Page extract:

______________________________

We see satellites as moving pin-pricks in the night sky, or occasionally – as with the recent return to Earth of the Chinese Tiangong space station – as streaks of light. And most us would have heard about satellite data being used for surveillance, for GPS tracking and for media broadcasting.

But artists can divert satellite data away from a purely instrumental approach. They can apply it to produce new ways of seeing, understanding and feeling the Earth.

Of course satellites are expensive to launch and maintain. The main players are either powerful corporate providers like Intelsat, enormous public sector agencies like NASA and the European Space Agency (ESA), or private sector startups with links to these groups.

Luckily, many of these agencies make their data freely available to the public.

The NASA/US Geological Survey Landsat program makes 40 years of Earth imaging data available through Earth Explorer. The ESA provides data from their Sentinel satellites to users of the Copernicus Open Access Hub.

In Australia, Geoscience Australia‘s Digital Earth Australia platform provides researchers and the public with access to Australian satellite data from a range of agencies.

Landsat 8 image acquired in Australia in May 2013 over Cambridge Gulf and the Ord River estuary in Western Australia. Visible light bands highlight the different types of water within the estuary. Shortwave and near infrared bands highlight the mangroves and vegetation on the land.
Geoscience Australia, Author provided

Understanding and processing the data

Making satellite imaging data accessible, though, is not the same thing as making it usable. There is considerable technical know-how required to process satellite data.

The Landsat and Sentinel satellites are used by scientists and the private sector to monitor environmental change over time, using what is known as “remote sensing”. They travel in the low Earth orbit range, around 700km above the Earth and circle the Earth in around 90 minutes. After numerous orbits, they return to the exact same spot every 16 days.

Landsat and Sentinel satellites are equipped with sensors that record reflected electromagnetic radiation in a range of wavelengths. Some of these wavelengths fall within the visible light part of the spectrum (between 390-700 nanometers). In that sense, satellites image the Earth in a way comparable to a digital camera.

This image shows the percentage of time since 1987 that water was observed by the Landsat satellites on the floodplain around Burketown and Normanton in northern Queensland. The water frequency is shown in a colour scale from red to blue, with areas of persistent water observations shown in blue colouring, and areas of very infrequent water observation shown in red colouring.

______________________________

According to the text on satellite data and art, through which platform does Geoscience Australia give researchers and the public access to Australian satellite data?

Given information:
______________________________

With PBEsol, we obtain for the Σ7 (321)[-111] symmetric tilt grain boundary in bcc Mo (pulled along its normal at 0 K with the lateral lattice held, 30-site bicrystal 2.7 Å across at its narrowest with boundaries 13 Å apart, 450 eV cutoff, strain counted from the clean bicrystal's length, tension positive) a normal stress at 12% elongation of 21.9 GPa.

______________________________

Task output: Digital Earth Australia